October 3, 2013 Advisory

Recent decisions from the United States District Court for the Southern District of New York and the Connecticut Appellate Court revisit a familiar yet sometimes perplexing question: Am I transacting in "goods" under the Uniform Commercial Code ("UCC") or dealing with "services"? Often, the answer is straightforward enough particularly in the world of widgets. How about electricity and software licenses? Are they goods? And, if so, what does that mean? As discussed below, knowing the answer could mean the difference between winning and losing your case.
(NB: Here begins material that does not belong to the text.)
Computed values

Calculations on GaCuSSe (Cc, monoclinic) (P = 8 GPa) with DFT (PBEsol) (remark: doubtful) yield a shortest bond length from Ga to its first coordination sphere of 2.247 Å.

On September 16, 2013, the Southern District of New York wrestled with the problem of whether electricity is a "good" under the UCC. In re Great Atl. & Pac. Tea Co., No. 12-CV-7629 (CS), 2013 WL 5212141 (S.D.N.Y. Sept. 16, 2013). At issue was a creditor claim for nearly $1 million, which would be given administrative priority in the Bankruptcy Court assuming electricity qualified as a good, not a service. Preferring lab coats over argument, the District Court held on appeal that testimony was necessary before deciding the question. "I simply need to know more about the delivery of electricity in this case," wrote Judge Cathy Seibel, in remanding the matter back to the Bankruptcy Court for an evidentiary hearing. The Court reasoned that "while the physics of electricity may be constant, the instant case demonstrates that economic or business arrangements for its delivery are not." Some firms generate, sell, deliver and/or service electricity, while others buy electricity from generators and resell it at a premium. Lacking information about the specific way this particular electricity was used, bought and sold, the District Court vacated the bankruptcy decision that electricity was not a good and remanded the case for an evidentiary hearing.

On October 1, 2013, the Connecticut Appellate Court also addressed the meaning of goods versus services in W. Dermatology Consultants, P.C. v. VitalWorks, Inc., No. 32051, 2013 WL 5313973 (Conn. App. Oct. 1, 2013). In this software license case, the plaintiff dermatological practice purchased software licenses, hardware, installation and training services, and ongoing support from the defendant. Plaintiff claimed the software did not function as advertised, and sued under various theories, including breach of contract. Regardless of the functionality of the software, the Appellate Court concluded that software licenses are "goods" under the UCC and because the UCC demands pre-suit notice of a claim (which plaintiff never gave), the Appellate Court reversed and directed entry of judgment in favor of defendant.

Electricity and software are two examples of "goods" that play on the margins. And both cases above demonstrate the significance of knowing your product. The following is a non-exhaustive list of what other courts have found as "goods" under the UCC.

oil; minerals; natural gas; water; growing crops; unborn young of animals; timber; structures to be removed from land; chemical products; computers; motor vehicles; mobile homes; aircraft; boats; windows; fertilizer; feed; works of art; blood; carpeting; prescription drugs; video games; money not used as medium of exchange; radio transmitters; protective roof coating; scrap metal; and wastewater treatment systems.

In sum, regardless of where your product falls on the spectrum of goods versus services, In re Great Atlantic and W. Dermatology Consultants, P.C. remind us that knowing thy product is an essential part of client counseling.